The world was surprised this Sunday (2) with two announcements: that eight countries belonging to the expanded Organization of Petroleum Exporting Countries (OPEC+) would reduce oil production from May until the end of the year by 1.16 million barrels per day (db); and that Russia, a member of the group that had unilaterally reduced its production in February by 500,000 barrels per day, would also extend that deadline to the end of the year. In total, there will be a cut of 1.66 million bd.
The announcement was made one day before the entity’s monthly meeting. According to Reuters agency, the group was expected to maintain its previous decision to reach production cuts of 2 million bd by December, which had been announced in October.
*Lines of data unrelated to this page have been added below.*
First-principles data

[r2SCAN meta-GGA] Bi24O33(AsO4)2 in P222, (100) surface (remark: may be polar): surface energy σ = 0.78 J/m²
[r2SCAN+U] monoclinic NaCuO2 in C2/m, monoclinic: shear modulus G = 38 GPa, E = 97 GPa
[HSE06 hybrid DFT] triclinic Li7NbO6 in P1, triclinic (remark: without LO-TO splitting): highest Γ-point phonon frequency = 753 cm^-1
[r2SCAN, from the optical spectrum] Ta2C in Pbcn: Drude plasma energy ħω_p = 2.85 eV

Calculated properties

compound; symmetry; case; method; remark; result; measured
cubic CoFePb2O6; Fm-3m; at 8 GPa; LDA; -; magnetic moment per atom 0.4 μB/atom; -
tetragonal ZnCd2Pt; P4/mmm; +1% [001] uniaxial strain; PBEsol; doubtful; "strain-induced change in total energy 0.268 meV/atom; uniaxial stress (tension positive) 0.851 GPa"; -
hexagonal CaKCO3F; P-6m2; +2% (0001) biaxial strain; r2SCAN; -; "strain-induced change in total energy 3.792 meV/atom; mean biaxial stress (tension positive) 2.402 GPa"; -
monoclinic TiW3Si5; Cm; -; SevenNet-l3i5 (machine-learned potential); without LO-TO splitting; highest-frequency Γ mode without LO–TO splitting 441 cm⁻¹; -
monoclinic ordered Sn0.25Ge0.375Si0.375; Pm; +1.2% (001) biaxial strain; GFN1-xTB (tight binding); -; V/N 26 Å^3/atom; -
monoclinic ordered Ta0.75Nb0.25As0.75P0.25; C2; -; PET-MAD-S 1.6+D3(BJ) (machine-learned potential); -; V/N 17 Å^3/atom; -
tetragonal Si5C3Ge2; I-4m2; +3.6% [001] uniaxial strain; PBEsol; -; V/N 14 Å^3/atom; -
cubic FeBa2TeO6; Fm-3m; -; revPBE; doubtful; "density of states N(E) averaged over approximately EF ± 0.2 eV 0.065 states/eV per atom; spin polarisation in the vicinity of the Fermi level -48.13 %"; -
wurtzite AlN; P63mc; +0.8% biaxial strain in the (11-20) plane; PET-OMat-S (machine-learned potential); -; lowest zone-center optical phonon frequency (negative if imaginary) 232.2 cm⁻¹; -
MoW2S5Se; -; two-dimensional structure; LDA; doubtful; electron affinity 4.1 eV; -
orthorhombic tin monosulfide; Pnma; -1.6% (010) biaxial strain; PBE; -; calculated lowest direct bandgap 0.675 eV; unstrained SnS (alpha-SnS, orthorhombic Pnma): smallest direct gap = 1.3 eV (single crystal, 300 K, spectroscopic ellipsometry)
monoclinic NbMn3Ag2O8; C2/m; -; PBE+U; -; magnetic moment per atom 0.3 μB/atom; -
tetragonal ordered In0.75Ga0.25Te; I422; -; LDA; -; formation energy per atom -0.2 eV per atom; -
NbOBrI; -; two-dimensional structure, under an in-plane biaxial strain of +3%; PBE; -; "strain-induced change in total energy 12.64 meV/atom; average in-plane stress (tensile positive) 1.789 N/m"; -
cubic cobalt monogermanide; -; -; SevenNet-0 (machine-learned potential); -; incompressibility 163 GPa; -
hexagonal LiRb5Se3; P-62m; at 2 GPa; PBE; -; calculated energy gap 1.4 eV; -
When Ga2AlN2P [P3m1] is calculated with TASK, the electronic density of states near the Fermi level (within about 0.4 eV) is 0.049 states/eV per atom.
When a neutral vacant Li site in Na2LiTaS4 [P-42m] (32-atom cell) is calculated with LDA, the M_tot per cell is 1 Bohr magnetons and the maximum atom-resolved spin moment is 0.104 Bohr magnetons.
We ran DD-RSH-CAM on HfPd2O6 [P-31m] and found that its calculated band gap is 3.30 eV.
We ran mBEEF on Cd substituting for Cu in MgHfNiCu [F-43m] (1 in 8) (remark: doubtful: it includes the strain energy of another functional's geometry) and found that its energy of substitution is 0.69 eV.
When a Ru-for-Al substitution (4-fold site) in brownmillerite-type dicalcium aluminate (1 in 8) is calculated with r²SCAN, the M_tot per cell is 3 Bohr magnetons.
When a neutral native As interstitial in Ba4As2ClI [P2/m] (32-atom cell, from the pure elements) is calculated with r²SCAN, the E_f is 0.95 eV.
When Ba2Sc2Cu2Te3Se3 [Cm] is calculated with MACE-MPA-0 (machine-learned potential), the enthalpy of formation is -1.32 eV atom⁻¹.
We ran PBEsol+SOC on Fe3Ga2 [R-3m] and found that its magnetic moment per atom is 1.14 μ_B/atom.
We ran PBEsol on Au2Ga2Sb [P63/mmc] and found that its electronic density of states near the Fermi level (within about 0.2 eV) is 0.323 states/eV per atom.
When a Ca-for-Rh substitution in Ti2Rh [I4/mmm] (1 in 9) is calculated with r²SCAN, the lattice parameter a is 3.085 angstrom, the c is 9.889 angstrom, the ⟨d⟩ from the doped site to its 8 NNs is 2.785 angstrom and the change in average atomic volume is 3.180 %.
We ran HSE06 on a Br-for-I substitution in BeAg2I4 [I-42m] (25% Br) and found that its calculated largest energy gap near the Fermi level is 3.566 eV and its calculated HOMO-LUMO energy gap ΔE_HL is 3.566 eV.
When Pt4NaNi11 [P4/mmm] (middle pair) is calculated with r²SCAN, the lattice parameter a is 7.368 angstrom, the c is 7.265 angstrom and the d_min(Na–Na) is 3.632 angstrom.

Crystal  Space group  Functional  γ_surf [J/m^2]
SrCu2Si(0001) surface  R-3m, #166  r²SCAN  0.88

DFT results

| formula | case | method | remark | result |
|---|---|---|---|---|
| clean TiN(100) surface | surface Ti atom (bonded to 5 N, and to N of the adsorbate; 0.1 Å below the adsorbate-free surface's top heavy atom) beside intact adsorbed NEt3, surface coverage 0.86 nm⁻² | r2SCAN ΔSCF on r2SCAN+rVV10 geometries | its lab check passed, but had no case like this | Ti 2p3/2 chemical shift referenced to the substrate's own Ti 2p3/2 line 0.18 eV; Ti 2p3/2 core-level shift excluding final-state screening, relative to the same line of the substrate 0.29 eV; Ti 2p3/2 final-state shift vs. the substrate line -0.11 eV |
| bare C54-phase TiSi$_2$(001) | surface Ti atom (bonded to 6 Si, and to F and N of the adsorbate; 0.1 Å above the adsorbate-free surface's top heavy atom) beside reacted NF3 (split into N (on Si and Ti), F (on Si) and 2 × F (on Ti)), surface coverage 0.64 nm⁻² | RPBE ΔSCF on r2SCAN+rVV10 geometries | its lab check passed, but had no case like this; the thin slab distorts; the surface is metastable, as it has a lower form; other products may be lower | Ti 2p3/2 chemical shift referenced to the substrate's own Ti 2p3/2 line 1.22 eV |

Calculated properties

[r2SCAN+rVV10] Zr19Be18Te18 in Pmm2: enthalpy of formation = -0.7 eV per atom
[r2SCAN meta-GGA] Ni2SiP in Pbca: ρ = 5.97 g cm⁻³, energy relative to competing phases = 22 meV atom⁻¹, cohesive energy = 4.79 eV per atom, total density of states (TDOS) at E_F = 0.36 per eV per atom
[r2SCAN meta-GGA] AlGa4BeIr6(110) surface in P2_1: specific surface energy = 1.9 J m-2
[r2SCAN+rVV10] ordered Na0.5Li0.5La3Co2ZnB2 in P4mm, without spin polarization: cell volume per atom = 21 Å³ per atom
[GGA-PBEsol] Cu16Mg6Si7(110) surface in Fm-3m: specific surface energy = 1.3 J m-2
[r2SCAN+rVV10] Cu2ScAs2 in P-3m1: cell volume per atom = 17 Å³ per atom
[r2SCAN meta-GGA] MgScO4B in Pnma: ρ = 3.35 g cm⁻³, energy relative to competing phases = 34 meV atom⁻¹, cohesive energy = 6.50 eV per atom [experiment: density = 3.325 g/cm³ (warwickite, X-ray diffraction)]
[derived from HSE06, and from the study of doping limits (r2SCAN+rVV10, against HSE06's band edges)] Ga3Mg6Li2NaTe12 in I-42m: doping-limit window width = 0.61 eV
[HSE06 hybrid DFT] GeAs2Se in Pmc2_1: computed E_g (direct) = 0.36 eV
[HSE06+D3] Ti6BiS13Cl in R-3: cell volume per atom = 21 Å³ per atom
[r2SCAN meta-GGA] Sn2InNi20B6 in Fm-3m: shear elastic modulus = 85 GPa, Young's modulus E = 228 GPa
[r2SCAN meta-GGA] AlCu12(310) surface in Im-3: specific surface energy = 1.5 J m-2
[r2SCAN meta-GGA] TaWN in P4/nmm, neutral N vacancy, N-rich: defect formation enthalpy ΔH_f = 3.2 eV
[HSE06+D3] MgLi3Cs4AsTe3 in C2/m: computed E_g (direct) = 2.47 eV, bandgap calculated with spin–orbit coupling (SOC) = 2.22 eV, ρ = 4.59 g cm⁻³, energy relative to competing phases = 30 meV atom⁻¹
[r2SCAN meta-GGA] V2LiO4 in Fd-3m, neutral vacancy on the O sublattice, O-rich limit: defect formation enthalpy ΔH_f = 4.8 eV
[r2SCAN meta-GGA] SnLaGe(151) surface in Cmcm (remark: perhaps lowered by a distortion): specific surface energy = 0.7 J m-2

Simulation summary

We ran HSE06 on the (010) surface plane of monoclinic Ga₂La₃Ge₄ (C2/m) (slab thickness = 8.5 Å) and found that its near-Fermi-level density of states (DOS, window half-width ≈ 0.2 eV) is 0.311 states/eV per atom.

When the (010) surface of Ag3Cd2BiO6 (C2/m) (15.2 Å film) is calculated with WC, the near-Fermi-level density of states (DOS, window half-width ≈ 0.2 eV) is 0.266 states/eV per atom.

We ran LDA on the (001) surface plane of tetragonal VTiGe (I4/mmm) (slab thickness = 6.9 Å) and found that its near-Fermi-level density of states (DOS, window half-width ≈ 0.2 eV) is 0.860 states/eV per atom.

We ran optPBE-vdW on a (110)-oriented film of CrTa₃ (approximately 9 Å thick, with Mn on the outermost Cr sites) and found that its near-Fermi-level density of states (DOS, window half-width ≈ 0.2 eV) is 1.008 states/eV per atom.

We ran HSE06 on the (110) surface plane of tetragonal Zn₂ZrY (P4/mmm) (slab thickness = 7.2 Å) and found that its near-Fermi-level density of states (DOS, window half-width ≈ 0.2 eV) is 0.870 states/eV per atom.

When a (100)-oriented film of Zn₂Y₂Ca (~12 Å thick, indexed on the ordered crystal's axes, outermost Y replaced by Sc) is calculated with HSE06, the near-Fermi-level density of states (DOS, window half-width ≈ 0.2 eV) is 0.779 states/eV per atom.

We ran HSE06 on the (110) surface plane of cubic CdBa (Pm-3m) (slab thickness = 8.8 Å) and found that its near-Fermi-level density of states (DOS, window half-width ≈ 0.2 eV) is 0.709 states/eV per atom.

We ran PBEsol on the (110) surface plane of tetragonal CuAg₃La₄ (P4/mmm) (slab thickness = 5.2 Å) and found that its near-Fermi-level density of states (DOS, window half-width ≈ 0.2 eV) is 1.549 states/eV per atom.

When the (110) surface plane of B2 uranium monoarsenide (slab thickness = 7.3 Å) is calculated with HSE06, the near-Fermi-level density of states (DOS, window half-width ≈ 0.2 eV) is 0.299 states/eV per atom and the spin polarisation near the Fermi level is 37.05 %.

We ran optB88-vdW on the (110) surface of CrB-type YGe (Cmcm) (11.8 Å film) and found that its near-Fermi-level density of states (DOS, window half-width ≈ 0.2 eV) is 0.713 states/eV per atom.

When the (11-20) surface plane of rhombohedral Ti₂HfC₂ (R-3m) (slab thickness = 6.3 Å) is calculated with r2SCAN+SOC, the near-Fermi-level density of states (DOS, window half-width ≈ 0.2 eV) is 0.771 states/eV per atom.

When the (100) surface plane of monoclinic Ag₅Pt₂ (C2/m) (slab thickness = 8.9 Å) is calculated with vdW-DF2 (remark: doubtful), the near-Fermi-level density of states (DOS, window half-width ≈ 0.2 eV) is 0.311 states/eV per atom.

hafnia (HfO2) (P4_2/nmc), +2.25% biaxial strain in the (001) plane, other dimensions held; PET-OMAD-S (machine-learned potential); strain energy: 19.59 meV/atom; average in-plane normal stress (+ tensile, − compressive): 12.43 GPa
WGeSi (Amm2), +1% uniaxial strain along [010]; r2SCAN; strain energy: 1.711 meV/atom; axial stress under uniaxial loading (tensile positive): 4.067 GPa
MgZn3P2S (P4/mmm); PBE; volume: 19.1 Å3/atom
Ag5In3Bi4 (Pmm2); PBEsol; ρ: 9.949 g/cm^3; mean NN distance: 2.996 angstrom; lattice constant a: 4.271 angstrom; lattice parameter b: 4.278 angstrom; lattice parameter c: 15.71 angstrom; d_avg (Bi site to first-shell neighbours): 3.144 angstrom
MgCaAl4O8 (F-43m); PBEsol; E_f: -3.05 eV per atom
γ-silicon nitride (Fd-3m), at 4 GPa; GFN1-xTB (tight binding); direction-averaged hole mass m_h (harmonic mean): 0.902 m0
nickel monosulfide (NiS) (Fm-3m); PBEsol; density of states within about 0.2 eV of the Fermi energy: 0.712 states/eV per atom; ⟨v_F⟩: 6.553 10⁵ m/s
La2MoO6 (I-42m); r2SCAN; computed energy gap: 3.86 eV [measured: band gap = 3.65 eV (powder, absorption edge from reflection spectrum)]
hexagonal WO3 (P6/mmm); PBE; computed energy gap: 0.59 eV [measured: WO3 (hexagonal, P6/mmm): band gap = 2.74 eV (nanostructure, UV-vis diffuse reflectance)]
BiSbTe3 (R3m); PET-OMAD-S+D3(BJ) (machine-learned potential); G_VRH: 19.79 GPa; modulus of elasticity (Hill average): 51.70 GPa; C11: 70.02 GPa; C12: 23.81 GPa; C13: 38.28 GPa; C33: 59.97 GPa
Sb2SSeTe (R3m), +1.5% biaxial strain in the (0001) plane; PBE+D3(BJ); lattice constant a: 4.119 angstrom; lattice parameter c: 27.75 angstrom; ρ: 5.892 g/cm^3; mean NN distance: 2.870 angstrom; minimum first-shell coordination distance d_min of S: 2.728 angstrom; longest S–neighbour distance in the first coordination sphere: 2.728 angstrom
HfZr2Ta3N6 (Pmm2), +1% biaxial strain in the (010) plane, other dimensions held; PBE; mean NN distance: 2.237 angstrom; minimum first-shell coordination distance d_min of Ta: 2.201 angstrom; longest Ta–neighbour distance in the first coordination sphere: 2.320 angstrom
Co2NiAg (Pmm2); r2SCAN; magnetic moment per atom: 1.10 μ_B/atom
ZrN (P63/mmc); MS2; E_f: -1.84 eV per atom [measured: ZrN (Fm-3m): formation enthalpy = -87 kcal/mol (298 K)]
ZrTi2N3 (Immm); PBEsol; lattice constant a: 3.059 angstrom; lattice parameter b: 4.350 angstrom; lattice parameter c: 9.197 angstrom; ρ: 6.214 g/cm^3; mean NN distance: 2.120 angstrom
NaCr6Ag2O12 (P-3); PBE+U; volume: 10.8 Å3/atom
CaCdHg6S8 (P-42m), at 2 GPa; HSE06@PBE; computed energy gap: 1.08 eV
IrPtGeSi (Pm), -3% biaxial strain in the (001) plane; PBE; volume: 15.2 Å3/atom
Pd2AgCu (Fm-3m); PBE (remark: doubtful); density of states within about 0.2 eV of the Fermi energy: 0.524 states/eV per atom
Sr3Zr3In2N2 (P-4m2), +1.2% biaxial strain in the (001) plane; PBE; density of states within about 0.2 eV of the Fermi energy: 0.582 states/eV per atom
Y6ScInN8 (P2/m), +1% biaxial strain in the (001) plane, other dimensions held; PBE; computed E_g^dir: 0.525 eV
Bi2SeTe2, two-dimensional structure; PBEsol; lowest zone-center optical phonon frequency (negative if imaginary): 37.76 cm⁻¹
ordered AlSe0.5S0.5 (P-6m2), +0.75% biaxial strain in the (0001) plane; revPBE+D3(BJ); strain energy: 1.016 meV/atom; average in-plane normal stress (+ tensile, − compressive): 0.980 GPa
ordered Sr0.5Ca0.5RuO3 (Imm2), -1% uniaxial strain along [100]; WC; density of states within about 0.2 eV of the Fermi energy: 0.519 states/eV per atom; spin polarization P close to the Fermi level: -29.31 %; largest single-site spin moment (m_max): 1.212 Bohr magnetons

Sn₂ZrPbO₆ (P4mm) by MACE-MPA-0 (machine-learned potential) → volume 14.7 Å³ per atom
ScAg₅As (P4/mmm) by HSE06 → volume 19.7 Å³ per atom
Zr₂Pb (I4/mcm) by r2SCAN → volume 23.8 Å³ per atom
CdHg₃MgSe₅ (R3m), at 1.5 GPa by PBEsol → volume 27.5 Å³ per atom
Si2H2Cl4 (P21/c), at 6 GPa by r2SCAN+rVV10 → volume 17.2 Å³ per atom
RhCu₇ (P2/m) by PBEsol → volume 11.7 Å³ per atom
Pt₃AgIn₂ (P4/mmm) by mBEEF → volume 16.7 Å³ per atom
Ga₂IBr (C2/m), (001)-plane biaxial strain: -0.8% by HSE06+D3 → volume 35.5 Å³ per atom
- K4Tc2OCl10 (space group I4/mmm): r²SCAN+rVV10 n-type DOS effective mass 17 m₀, conduction-band effective DOS at 300 K 1.8e+21 cm^-3, energy offset of the next same-spin conduction band 0.00 eV, effective mass (holes) 4.7 m₀, DOS effective mass m*_DOS (holes) 9.1 m₀, VB effective density of states at 300 K 6.9e+20 cm^-3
Calculated properties

r2SCAN predicts that the (120) surface of CsRh3O6 (P-4) has a surface formation energy of 0.72 J/m².
r2SCAN+rVV10 gives LuBiS3(001) surface (C2/m, No. 12) a surface formation energy of 0.13 J/m².
r2SCAN+rVV10 predicts that the (110) surface of Os2HfSn (Fm-3m) has a surface formation energy of 2.61 J/m².
r2SCAN gives KCuAu4(100) surface (Cmmm, No. 65) a surface formation energy of 0.85 J/m².
r2SCAN+rVV10 predicts that LiIn2GaSb2Te2(001) surface (P-4m2, No. 115) has a surface formation energy of 0.39 J/m².
r2SCAN predicts that Zn9B2N8(100) surface (P213, No. 198) (remark: perhaps lowered by a distortion) has a surface formation energy of 1.10 J/m².
r2SCAN+rVV10 predicts that SiC2H4F4(100) surface (P-1, No. 2) has a surface formation energy of 0.09 J/m².
r2SCAN predicts that Sc2GeAs(10-14) surface (R-3m, No. 166) has a surface formation energy of 0.82 J/m².
r2SCAN gives the (10-1) surface of AgV2F7 (P-1) a surface formation energy of 0.70 J/m².
r2SCAN+rVV10 predicts that the (10-1) surface of Rh3Bi4 (C2/m) (remark: perhaps lowered by a distortion) has a surface formation energy of 0.95 J/m².
r2SCAN gives CaBe2As2(0001) surface (P-3m1, No. 164) a surface formation energy of 0.56 J/m².
r2SCAN gives TiMnCo(100) surface (Cmcm, No. 63) a surface formation energy of 2.29 J/m².
r2SCAN predicts that Ba2Ac3AsS4(001) surface (I4/mmm, No. 139) has a surface formation energy of 0.36 J/m².
r2SCAN predicts that the (110) surface of Gd2FeN3 (Immm) has a surface formation energy of 1.51 J/m².
r2SCAN gives the (11-21) surface of Ca18HfOsMo4O36 (P-3) a surface formation energy of 1.01 J/m².
r2SCAN predicts that the (0001) surface of Ba3Ca4H12BrCl (P-6) has a surface formation energy of 0.59 J/m².
r2SCAN+rVV10 predicts that the (211) surface of RhHg4 (Im-3m) has a surface formation energy of 0.92 J/m².
r2SCAN predicts that Sr2La3Ge3(11-21) surface (P63/mcm, No. 193) (remark: perhaps lowered by a distortion) has a surface formation energy of 0.80 J/m².
r2SCAN predicts that Mn2CoAs3(01-12) surface (R-3m, No. 166) has a surface formation energy of 0.93 J/m².
r2SCAN gives BeZnGe2As4(110) surface (I-4, No. 82) (remark: perhaps lowered by a distortion) a surface formation energy of 0.90 J/m².
r2SCAN+rVV10 predicts that CuIrTe4(101) surface (P2/m, No. 10) has a surface formation energy of 0.47 J/m².
r2SCAN predicts that the (311) surface of ZnAl2Se4 (Fd-3m) has a surface formation energy of 0.49 J/m².
r2SCAN predicts that Ni3OsAs4Se4(100) surface (P1, No. 1) (spin-unpolarized) has a surface formation energy of 0.54 J/m².
r2SCAN+U+rVV10 predicts that CuSe2O5(110) surface (C2/c, No. 15) has a surface formation energy of 0.35 J/m².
r²SCAN gives Pt2B [Pnnm] a shear elastic modulus of 63 GPa and an E of 175 GPa.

Calculated properties

The (103) face of Cu₂PS₄ (I-4) was studied in the study of adsorption in HSE06+D4 (starting from r2SCAN's structures), where its E_ads(S) from HSE06+D4 equals -0.46 eV.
## V_O + 1H defect complex in low-density a-InGaZnO4, ρ = 5.24 g cm⁻³, mean over sites
HSE06 (relaxed in HSE06) + transition-state theory with r2SCAN prefactors results
remark: a learned potential made the glass; not checked against measurements
log10(rate/s⁻¹) at T = 100 °C, metal-bound H hopping to another metal by the lowest-barrier path, charge +1: -4.2
log10(rate/s⁻¹) at T = 250 °C, metal-bound H hopping to another metal by the lowest-barrier path, charge +1: 0.9
log10(rate/s⁻¹) at T = 400 °C, metal-bound H hopping to another metal by the lowest-barrier path, charge +1: 3.6

## one Au adatom on freestanding monolayer h-BN with a single V_B, in-plane lattice expanded by 4% biaxially
HSE06+rVV10 on r2SCAN+rVV10 geometries results
remark: the same calculation in r2SCAN+rVV10 missed its lab check
−ΔE_ads at the most stable site, relative to the free atom: 4.16 eV
energy at the penetration transition state, referenced to the free atom: -3.55 eV
energy at the global minimum site vs. adatom on the pristine sheet: -3.77 eV
saddle-point energy for permeation through the sheet, relative to an adatom on the pristine sheet: -3.16 eV

## Si-I, Sb_Si, charge +1, no free-carrier scattering, 1e20 defects/cm³
HSE06 (partly with r2SCAN force constants) + T-matrix and Boltzmann transport results
remark: the same calculation in r2SCAN missed its lab check on dopants that give free carriers
average defect scattering rate of 1 THz phonons from the force-constant difference alone: 0.0027 ns⁻¹
average defect scattering rate of 1.5 THz phonons from the force-constant difference alone: 0.017 ns⁻¹
average defect scattering rate of 2 THz phonons from the force-constant difference alone: 0.069 ns⁻¹
average defect scattering rate of 3 THz phonons from the force-constant difference alone: 0.92 ns⁻¹
average defect scattering rate of 4 THz phonons from the force-constant difference alone: 10 ns⁻¹
average defect scattering rate of 6 THz phonons from the force-constant difference alone: 9.1 ns⁻¹

## free pair of neutral lutetium and platinum atoms, lowest electronic state found, relative to the separate atoms
scalar-relativistic MP2 results
remark: not checked against measurements; lacks spin-orbit coupling, which matters here; far from CCSD(T), as second order isn't enough
pair interaction energy at an interatomic distance of 1.6 Å: 8.757 eV
pair interaction energy at an interatomic distance of 1.8 Å: -1.367 eV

In a statement after the meeting, OPEC+ confirmed what was said at the weekend and detailed how the cuts will be: Saudi Arabia will reduce its pumping by 500,000 barrels per day; Iraq, at 211,000 bd; United Arab Emirates, at 144 thousand bd; Kuwait, at 128,000 bd; Kazakhstan, at 78,000 bd; Algeria, at 48,000 bd; Oman, at 40,000 bd and Gabon, at 8,000 bd. As reported by the EFE agency, all these “voluntary” reductions, that is, without a binding and consensual agreement within the alliance, will be applied from May until the end of 2023.
This Monday (3), the markets reacted, with oil prices shooting and rising more than 6%. The barrel of Brent, the main international reference, reached its highest value since March 7: US$ 86.44.
market reaction
According to Paulo Feldmann, economics professor at the University of São Paulo (USP), the announcement was not a surprise.
“I don’t think the world was surprised because it is Saudi Arabia’s custom to do this kind of thing. In fact, oil producers have, in recent years, been acting in a very speculative way,” he said.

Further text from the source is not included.